The Court found essentially that there was no absurd or unreasonable construction in the drafting of the acts. Under the Legislation Act, specifically ss138-140, an act must be interpreted by reading the act as a whole and preferring the interpretation which gives effect to the act.


The Appellant raised the second point of the decision being inconsistent on the difference between a power specifically given to the Registrar versus the apparent guidance provided by the Magistrate.
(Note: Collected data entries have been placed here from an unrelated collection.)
Al 10.005 4.004 4.308
Al 14.009 4.001 4.303
Al -4.004 -12.005 6.449
Al 0.002 -12.005 6.449
Al -4.004 -8.006 6.449
Al 0.002 -8.006 6.449
Al -4.002 -4.003 6.441
Al 0 -4.003 6.441
Al 8.004 -4.001 6.449
Al -0.002 0 6.446
Al 4 0 6.442
Al 8.004 0 6.447
Al 12.008 0 6.442
Al 8.004 4.001 6.449
Al 4.008 -12.003 6.458
Al 8.004 -11.981 6.479
Zr 5.992 -10.005 6.543
Al 4.008 -8.008 6.458
Al 8.004 -8.03 6.479
Al 12.001 -8.008 6.458
Al 4.005 -4.006 6.452
Al 12.004 -4.006 6.452
Al 4.005 4.006 6.452
Al 12.004 4.006 6.452
Zr -6.008 -10.005 6.568
Zr -2.001 -10.005 6.566
Zr 2.006 -10.005 6.568
Zr -6.004 -6.005 6.567
Zr -2.001 -6.006 6.568
Zr 2.001 -6.005 6.567
Zr 6.009 -6.006 6.571
Zr 10 -6.006 6.571
Zr -2.001 -2.003 6.574
Zr 2.002 -2.003 6.569
Zr 6.003 -2 6.566
Zr 10.006 -2 6.566
Zr 2.002 2.003 6.569
Zr 6.003 2 6.566
Zr 10.006 2 6.566
Zr 6.009 6.006 6.571
Zr 10 6.006 6.571
Al -6.006 -8.008 8.611
Al -2.001 -8.006 8.611
Al 2.003 -8.008 8.611
Al 6.054 -8.049 8.611
Al 9.955 -8.049 8.611
Al -4.004 -6.006 8.611
Al 0.002 -6.006 8.611
Al 4.014 -6.024 8.611
Al 8.004 -5.983 8.611
Al -2.001 -4.005 8.611
Al 2.008 -4.007 8.611
Al 6 -4.002 8.611
Al 0.002 -2.003 8.611
Al 4.004 -1.999 8.611
Al 8.004 -2.002 8.611
Al 2.001 0 8.611
Al 6.004 0 8.611
Al 4.004 1.999 8.611
Al 8.004 2.002 8.611
Al 6 4.002 8.611
Al 8.004 5.983 8.611
Al 9.955 8.049 8.611
Zr -2.001 -2.003 10.647
Zr -6.004 -6.005 10.655
Zr -2.001 -6.006 10.653
Zr 2.001 -6.005 10.655
Zr 6.009 -6.006 10.651
Zr 2.002 -2.003 10.652
Zr 6.003 -2 10.655
Zr 2.002 2.003 10.652
Zr 6.003 2 10.655
Zr 6.009 6.006 10.651
Al -4.002 -4.003 10.78
Al 0 -4.003 10.78
Al 4.005 -4.006 10.769
Al -0.002 0 10.775
Al 4 0 10.779
Al 4.005 4.006 10.769
Al -2.001 -3.994 12.923
Al 2 -4.001 12.918
Al -0.002 -1.993 12.922
Al 4.002 -2.001 12.916
Al 2 0 12.92
Al 4.002 2.001 12.916
Al 1.995 -1.998 15.068
Zr 0.011 0 15.154

A periodic cell (Al149Zr50), relaxed in r2SCAN:
199
Lattice="10.0055 -10.0055 -8.6106 10.0055 10.0055 8.6106 -10.0055 -10.0055 8.6106" pbc="T T T"
Al 8.006 -8.004 -6.45
Al 6.004 -12.007 -4.306
Al 8.004 -10.005 -4.305
Al 6 -8.001 -4.305
Al 10.005 -8.006 -4.305
Al 8.004 -6.003 -4.305
Al 12.007 -6.003 -4.305
Al 6.003 -10.007 -2.161
Al 6.001 -6.002 -2.163
Al 10.005 -6.004 -2.16
Zr 4.001 -12.007 -2.044
Zr 4.004 -8.007 -2.044
Zr 8.005 -8.006 -2.041
Zr 4.003 -3.997 -2.042
Zr 8.004 -4.002 -2.044
Zr 12.007 -4.002 -2.044
Zr 16.008 -3.997 -2.042
Al 0 -18.002 0.004
Al 2.001 -16.006 -0.001
Al 0 -14.006 0.001
Al 3.999 -14.008 0.001
Al 1.999 -12.007 -0.001
Al 5.996 -12.007 -0.004
Al 0 -10.008 0.001
Al 3.999 -10.005 0.001
Al 8.007 -10.006 0.007
Al 2.001 -8.007 -0.001
Al 6.003 -8.003 0.002
Al 10.005 -8.011 0.006
Al 0 -6.011 0.004
Al 4.004 -6.003 -0.002
Al 8.002 -6.003 0.001
Al 12.009 -6.003 0.001
Al 2 -4 -0.007
Al 6.003 -4.004 -0.001
Al 10.005 -4.002 0.001
Al 14.008 -4.004 -0.001
Al 3.996 -2.001 -0.006
Al 8.005 -2.001 -0.001
Al 12.006 -2.001 -0.001
Al 16.015 -2.001 -0.006
Al 10.005 -0.001 0.001
Zr 0 -16.008 2.044
Zr 0 -12.007 2.045
Zr 3.999 -12.007 2.044
Zr 7.973 -12.007 2.021
Zr 0 -8.005 2.044
Zr 3.999 -8.003 2.044
Zr 8.009 -8.004 2.042
Zr 12.001 -8.004 2.042
Zr 0 -4 2.039
Zr 4 -4.001 2.041
Zr 8.004 -4.002 2.044
Zr 12.006 -4.002 2.044
Zr 0 -0.002 2.039
Zr 4 -0.001 2.041
Zr 8.004 0 2.044
Zr 12.006 0 2.044
Zr 16.01 -0.001 2.041
Al -2.001 -14.007 2.162
Al 2.001 -14.007 2.162
Al -2.001 -10.006 2.162
Al 2.001 -10.006 2.162
Al 6.001 -10.001 2.168
Al -2 -6.003 2.161
Al 2 -6.003 2.161
Al 6.005 -6.006 2.163
Al 10.005 -6.005 2.165
Al -1.999 -2.001 2.159
Al 1.999 -2.001 2.159
Al 6.003 -2.001 2.16
Al 10.005 -2.001 2.161
Al 14.008 -2.001 2.16
Al 2 2.001 2.161
Al 6.005 2.004 2.163
Al 10.005 2.003 2.165
Al 14.006 2.004 2.163
Al -4.003 -14.005 4.306
Al 0 -14.007 4.306
Al 4.003 -14.005 4.306
Al -2.002 -12.007 4.305
Al 2.002 -12.007 4.305
Al 6.023 -12.007 4.296
Al -4.003 -10.008 4.306
Al 0 -10.006 4.306
Al 4.003 -10.008 4.306
Al 8.032 -10.033 4.305
Al -2.001 -8.005 4.305
Al 2.001 -8.005 4.305
Al 6.019 -8.021 4.305
Al 10.005 -8.024 4.314
Al -4.006 -6.007 4.305
Al 0 -6.002 4.306
Al 4.006 -6.007 4.305
Al 8.007 -6.004 4.305
Al 12.004 -6.004 4.305
Al -2.001 -4.002 4.305
Al 2.001 -4.002 4.305
Al 6.004 -4.002 4.305
Al 10.005 -4.003 4.306
Al 14.007 -4.002 4.305
Al 0 -2.001 4.305
Al 4.001 -2.001 4.305
Al 8.005 -2.001 4.305
Al 12.006 -2.001 4.305
Al 2.001 0 4.305
Al 6.004 0 4.305
Al 10.005 0.001 4.306
Al 14.007 0 4.305
Al 4.006 2.004 4.305
Al 8.007 2.002 4.305
Al 12.004 2.002 4.305
Al 6.019 4.018 4.305
Al 10.005 4.022 4.314
Al 13.991 4.018 4.305
Al -4.004 -12.007 6.446
Al 4.004 -12.007 6.446
Al -4.005 -8.006 6.447
Al 4.005 -8.006 6.447
Al 8 -8.002 6.443
Al 8.005 -4.002 6.448
Al 12.006 -4.002 6.448
Al 8.005 -0.001 6.448
Al 12.006 -0.001 6.448
Al 4.005 4.004 6.447
Al 8 4 6.443
Al 12.011 4 6.443
Al 0 -12.007 6.45
Al 0 -8.004 6.451
Al -4.002 -4.001 6.45
Al 0 -4 6.452
Al 4.002 -4.001 6.45
Al 0 -0.002 6.452
Al 4.002 -0.002 6.45
Zr -6.003 -10.011 6.569
Zr -2.001 -10.006 6.566
Zr 2.001 -10.006 6.566
Zr 6.003 -10.011 6.569
Zr 10.005 -9.974 6.59
Zr -6.002 -6 6.566
Zr -2 -6.002 6.569
Zr 2 -6.002 6.569
Zr 6.002 -6 6.566
Zr 10.005 -6 6.567
Zr -1.999 -2.001 6.572
Zr 1.999 -2.001 6.572
Zr 6.004 -2.001 6.567
Zr 10.005 -2.001 6.565
Zr 2 1.999 6.569
Zr 6.002 1.998 6.566
Zr 10.005 1.998 6.567
Zr 10.005 5.971 6.59
Al -8.005 -10.008 8.604
Al -4.002 -10.003 8.61
Al 4.002 -10.003 8.61
Al 8.005 -10.008 8.604
Al -6.002 -8.004 8.608
Al -2.003 -8.005 8.612
Al 2.003 -8.005 8.612
Al 6.002 -8.004 8.608
Al -4.002 -6.005 8.613
Al 0 -5.997 8.617
Al 4.002 -6.005 8.613
Al 8.004 -6 8.61
Al -1.998 -4.001 8.617
Al 1.998 -4.001 8.617
Al 6.006 -4.002 8.612
Al 0 -2.001 8.629
Al 4.01 -2.001 8.607
Al 8.006 -2.001 8.61
Al 1.998 -0.001 8.617
Al 6.006 0 8.612
Al 4.002 2.003 8.613
Al 8.004 1.998 8.61
Al 6.002 4.002 8.608
Al 8.005 6.006 8.604
Al 10.005 8.004 8.592
Zr 2.033 -2.001 10.632
Zr -6.006 -6.005 10.655
Zr -1.996 -6.004 10.652
Zr 1.996 -6.004 10.652
Zr 6.006 -6.005 10.655
Zr 6.006 -2.001 10.655
Zr 6.006 2.003 10.655
Zr 6.005 6.004 10.652
Al -4.004 -4.007 10.778
Al 4.004 -4.007 10.778
Al 4.004 0.005 10.778
Al 4.001 4 10.774
Al 0 -3.956 10.872
Al 0 -0.046 10.872
Al -1.974 -3.975 12.916
Al 1.974 -3.975 12.916
Al 3.982 -2.001 12.907
Al 1.974 -0.027 12.916
Al 3.986 1.985 12.916
Al -1.955 -2.001 14.96
Al 1.955 -2.001 14.96
Al 2.006 2.003 15.054

A periodic cell (Al149Zr50), relaxed in r2SCAN:
199
Lattice="10.0055 -10.0055 -8.6106 10.0055 10.0055 8.6106 -10.0055 -10.0055 8.6106" pbc="T T T"
Al 8.004 -8.008 -6.463
Al 6.001 -12.007 -4.303
Al 8.004 -10.003 -4.303
Al 6.004 -8.006 -4.307
Al 10.005 -8.006 -4.307
Al 8.004 -6.006 -4.308
Al 12.007 -6.003 -4.305
Al 6.005 -10.007 -2.159
Al 6.004 -6.004 -2.162
Al 10.005 -6.004 -2.162
Zr 4.003 -12.007 -2.041
Zr 4.004 -8.007 -2.043
Zr 8.004 -8.006 -2.041
Zr 4 -3.998 -2.045
Zr 8.004 -4.002 -2.046
Zr 12.009 -3.998 -2.045
Al 2 -16.008 -0.001
Al 4.002 -14.008 0.004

On the point of inconsistency the court examined a number of authorities including the hansard from the passage of the bill from Mr Bill Stefaniak, then opposing the bill, who now sits on the ACAT, from which the appeal was based, stated:

I am aware that there are firearms enthusiasts who feel that the provisions [the precursor suitability provisions] are too stringent and could result in people having their weapons taken off them, for reasons that are not logically connected with their holding a firearms licence. I have some sympathy with these concerns. By way of hypothetical example, it seems unfair that someone who is a target pistol enthusiast and who perhaps stores their guns in an armoury at a firing range should automatically lose their licence if they had 10 years ago been subjected to an interim protection order and recently had their drivers licence suspended. But that is the automatic effect of [the precursor section].(Australian Capital Territory, Hansard, Legislative Assembly, 3 July 2008, 2754 (Dr Deb Foskey).

The Court’s conclusion of inconsistency included a few biting comments about the operations of the act and the need for the legislature to remedy the inconsistency:

52. Finally, it would be an unusual outcome if the considered decision of a judicial officer is to be rendered otiose by the virtually simultaneous mandatory action of an administrator.53. There is no relevant area in which the provisions can operate consistently. The Tribunal found (at [54]) that the relevant provisions of the DVPO Act were enacted after the relevant provisions of the Firearms Act. That finding was not challenged on the appeal. Therefore, there are strong grounds to conclude that the power granted to the Magistrates Court to make a non-cancellation order in specific cases was intended to repeal the mandatory but general cancellation effected by the Firearms Act.54. I accept that implied repeal leads to odd results, including the result that a licence that is saved by a non-cancellation order cannot be renewed because a renewal is treated as a new licence application and refusal of a new licence is mandatory under the Firearms Act.55. I support the recommendation of the Tribunal at [61] that “…legislative action [should] be taken to clarify the relationship between the DVPO Act and the Firearms Act where a PPO is made against the holder of a firearms licence.”